Fortunately, I had a load of Christmas activities to take my mind off my job predicament for a while. It would be the first Christmas since 1981 where I wouldn’t be with Beth, but I had already moved on through Jessica, so it wasn’t as bad as it could have been. And just when it was time to start thinking about my future, I got the call: The job was mine if I wanted it. Umm, yeah, OK, I guess.
My first order of business after doing a silent yes-yes dance while on the phone of course was finding a place to live. Although the News-Dispatch was in Michigan City, they wanted me to live in Harbor Country, which is the southwest corner of Berrien County. They wanted the person who was more or running the newspaper to live in the area. Why not? I’m 23; it’s not as though I have a lot of choice anyway.
They had a lead on an apartment for me in New Buffalo, which was both right on the Indiana border and on Lake Michigan. As soon as I got off the phone with them, I called to make an appointment to see it. The next day I was driving to New Buffalo, a town I’d never been in before.
The sky was purple blue black from the setting sun by the time I made it to New Buffalo, and my first impression of the town as I drove in from the south was that it looked like a Michigan lake town with about 3 feet of snow on the ground.
I’m sure I had seen that much snow at Torch Lake before, but it wasn’t like anything I’d seen in a long time. The plow piles were almost to the rooftops of one-story buildings. But then when you can see Lake Michigan yawning wide and frozen less than a quarter-mile from the main intersection in town, what would you expect in January? They call it lake-effect snow for a reason.
The air was as cold as a bee sting when I pulled up in front of a large two-story red-brick building smack in the middle of the Whittaker Street “downtown” area. My contact was a woman who was the namesake of the jewelry and gifts store on the first floor of that building, Lyssa.

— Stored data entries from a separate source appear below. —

First-principles data

| crystal | symmetry | experiment | functional | result |
|---|---|---|---|---|
| Zr2CdAl | P4/mmm | - | r2SCAN | ρ 6.61 g cm⁻³; energy above the lowest-energy combination of other phases 17 meV atom⁻¹; E_coh per atom 4.35 eV atom⁻¹; density of states at the Fermi energy 0.71 per eV per atom |
| ordered Bi2Te0.5S2.5 | No. 11 | - | r2SCAN+rVV10 | ρ 6.80 g cm⁻³; energy above the lowest-energy combination of other phases 37 meV atom⁻¹; E_coh per atom 3.20 eV atom⁻¹ |
| La4Cu3O4S4 | No. 121 | - | r2SCAN | ρ 5.84 g cm⁻³; energy above the lowest-energy combination of other phases 11 meV atom⁻¹; E_coh per atom 5.76 eV atom⁻¹; density of states at the Fermi energy 0.43 per eV per atom |
| Li4Hf2Si3O12 | No. 167 | - | r2SCAN | ρ 4.41 g cm⁻³; energy above the lowest-energy combination of other phases 91 meV atom⁻¹; E_coh per atom 6.20 eV atom⁻¹ |
| monoclinic MgWO4 | - | density = 6.89 g/cm³ | r2SCAN | ρ 6.91 g cm⁻³; energy above the lowest-energy combination of other phases -99 meV atom⁻¹; E_coh per atom 6.15 eV atom⁻¹ |
| DyUN2 | No. 166 | - | r2SCAN | ρ 12.09 g cm⁻³; energy above the lowest-energy combination of other phases 12 meV atom⁻¹; density of states at the Fermi energy 0.38 per eV per atom |
| TiTaSe | No. 129 | - | r2SCAN+D4 | ρ 9.11 g cm⁻³; energy above the lowest-energy combination of other phases 13 meV atom⁻¹; density of states at the Fermi energy 0.55 per eV per atom |
| C-type Nd2O3 | - | density = 6.515 g/cm³ (cubic) | r2SCAN | ρ 6.47 g cm⁻³; energy above the lowest-energy combination of other phases -459 meV atom⁻¹ |
| Ge5Te6 | C2/m | - | r2SCAN | ρ 6.19 g cm⁻³; energy above the lowest-energy combination of other phases 73 meV atom⁻¹; E_coh per atom 2.99 eV atom⁻¹; density of states at the Fermi energy 0.56 per eV per atom |
| BeCdSi2P4 | No. 82 | - | r2SCAN | ρ 3.31 g cm⁻³; energy above the lowest-energy combination of other phases 47 meV atom⁻¹; E_coh per atom 3.80 eV atom⁻¹ |
| Ca2Pt3Ga | No. 166 | - | r2SCAN | ρ 11.00 g cm⁻³; energy above the lowest-energy combination of other phases -19 meV atom⁻¹; E_coh per atom 5.06 eV atom⁻¹; density of states at the Fermi energy 0.38 per eV per atom |
| LaOs4Ge6 | No. 121 | - | r2SCAN | ρ 11.17 g cm⁻³; energy above the lowest-energy combination of other phases 27 meV atom⁻¹; E_coh per atom 5.68 eV atom⁻¹; density of states at the Fermi energy 0.52 per eV per atom |
| Pd4Pt5Al4 | I4/m | - | r2SCAN | ρ 13.22 g cm⁻³; energy above the lowest-energy combination of other phases 31 meV atom⁻¹; E_coh per atom 5.36 eV atom⁻¹; density of states at the Fermi energy 0.35 per eV per atom |
| LaCuS2 | No. 14 | density = 5.29 g/cm³ (monoclinic, single crystal, directly measured density) | r2SCAN | ρ 5.33 g cm⁻³; energy above the lowest-energy combination of other phases 12 meV atom⁻¹; E_coh per atom 5.13 eV atom⁻¹ |
| SrAu2O4 | I41/a | - | r2SCAN+rVV10 | ρ 9.37 g cm⁻³; energy above the lowest-energy combination of other phases -218 meV atom⁻¹; E_coh per atom 4.28 eV atom⁻¹ |
| MgNiGe | No. 62 | - | OFR2 | ρ 5.85 g cm⁻³; density of states at the Fermi energy 0.40 per eV per atom |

First-principles data

r2SCAN+rVV10 run on HfTa4C5 (C2/m), neutral C vacancy (next to 6 Ta), 30-atom cell, from the pure elements (remark: doubtful: it includes the strain energy of another functional's geometry) finished: formation energy E_f = 0.79 eV
DFT-PBE run on SrNi₂As₂ (No. 139), Ni_As×, (001) biaxial strain ε = +3% (indexed on the ordered crystal's axes), 25 atoms per cell finished: average outward breathing displacement of the defect's nearest neighbours = -0.142 Å, greatest distance moved by any host atom = 0.242 Å
DFT-PBEsol run on wurtzite cadmium selenide, (11-20) slab, slab thickness = 8.6 Å finished: mean nearest-neighbour (NN) spacing = 2.579 Å, slab thickness between the outermost nuclei = 6.835 Å, smallest interatomic separation = 2.558 Å
DFT-PBEsol run on V₂FeCo₅N₂ (No. 69) finished: average volume per atom = 10.2 Å³/atom
DFT-PBEsol run on Ga₂AlSb₃ (No. 44), (010) slab, slab thickness = 13.0 Å finished: conduction band minimum below the vacuum level = 4.14 eV
AM05 run on RbNaHI (P4mm), (110) surface, 12.3 Å film finished: conduction band minimum below the vacuum level = 0.90 eV
MACE-MPA-0 (machine-learned potential) run on LaScNb₂O₈ (No. 5) finished: ΔHf = -3.16 eV/atom
HSE06@PBE run on beta-lead(II) fluoride, (111) slab, slab thickness = 3.5 Å finished: ionization potential (IP) = 8.09 eV
DFT-PBEsol run on benitoite (BaTiSi₃O₉), Baᵢ×, calculated in a cell of 28 atoms (remark: doubtful: the moment doesn't fit the electron count, so bands are partly filled on this k-mesh) finished: net magnetic moment of the simulation cell (spin only) = 1.29 μB, max. atomic spin moment ms = 1.086 μB
revPBE run on rutile tin dioxide, (100) slab, slab thickness = 9.5 Å (remark: doubtful: it includes the strain energy of another functional's geometry) finished: E_surf = 0.88 J/m2
DFT-PBE run on In₂GaAs₃ (No. 119), (100) slab, slab thickness = 8.4 Å finished: theoretical smallest direct gap = 0.867 eV
DFT-PBEsol run on FeCoMn₂ (No. 216) finished: magnetic moment per atom = 1.70 μB per atom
Within r2SCAN shifted to the HSE06 gap, RuSbAs (P2$_1$/c) is found to have a n(589 nm) at 5° from the a axis of 4.28, a refractive index n along [010] at λ = 589 nm of 4.60 and a refractive index at 589 nm nearly normal to the ab plane of 4.93. Ra(OH)$_2$·H$_2$O (Pmc2$_1$) was studied in hybrid DFT (HSE06), where its calculated direct gap E$_g$^dir equals 5.76 eV, its bandgap calculated with spin–orbit coupling (SOC) equals 5.33 eV and its calculated smallest same-k valence-to-conduction gap with SOC equals 5.59 eV. ScNb$_2$B$_4$ (Immm) was studied in DFT (r2SCAN), where its atomic volume equals 10.7 Å³ per atom. Within DFT (r2SCAN), Ag2CdZn3Ga2S8 (P1) is found to have a number of 4s electrons per gallium atom in filled states of 0.9, a normalized first moment of the occupied Ga 4s projected density of states about the VBM of -8.18 eV, a number of 4p electrons per gallium atom in filled states of 1.7, a number of 3p electrons per sulfur atom in filled states of 5.0 and a normalized first moment of the occupied S 3p projected density of states about the VBM of -2.77 eV.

The apartment for rent was in fact upstairs, and I liked the location right away. I had heard that the Harbor Country office of my weekly would move to a downstairs office in the back of the building, so in addition to being in the middle of town, it would be right above where I’d be working.
The apartment had a separate entrance next to the front of the store and there were actually two apartments on the second floor. The one in the back was spoken for; the open one was in the front. It was a refinished one-bedroom apartment with a great room that had a living area and a massive kitchen, into which the door at the top of the stairs led. It had a pantry, a coat closet and a bathroom.
The bedroom was large enough to fit a single bed and that’s about it, and the bathroom didn’t have a shower, just a bathtub. But the rent was $300 per month and all utilities were paid. And it was warm. I was driving home that night, so I didn’t have a lot of time to waste. Besides, where else was I going to find an apartment in the dead of winter in this town? I took it.
I had to drive to her home to sign a lease, and the two things I remember about that was that it was pitch black by the time I reached it, and the house—a huge house—seemed to be out in the middle of nowhere. I signed the lease and turned over a security deposit and was soon on my way to complete my windsprint round trip.
At the time I was so excited by the sudden turn of events that I didn’t even contemplate an important logistical issue—how the heck I was going to move my furniture and get my car up there? And the whole time this was going on, I had this song running through my head in an endless loop. The move? I’ll figure that out. But will I find a dirty woman to show this stranger around? That was the real question.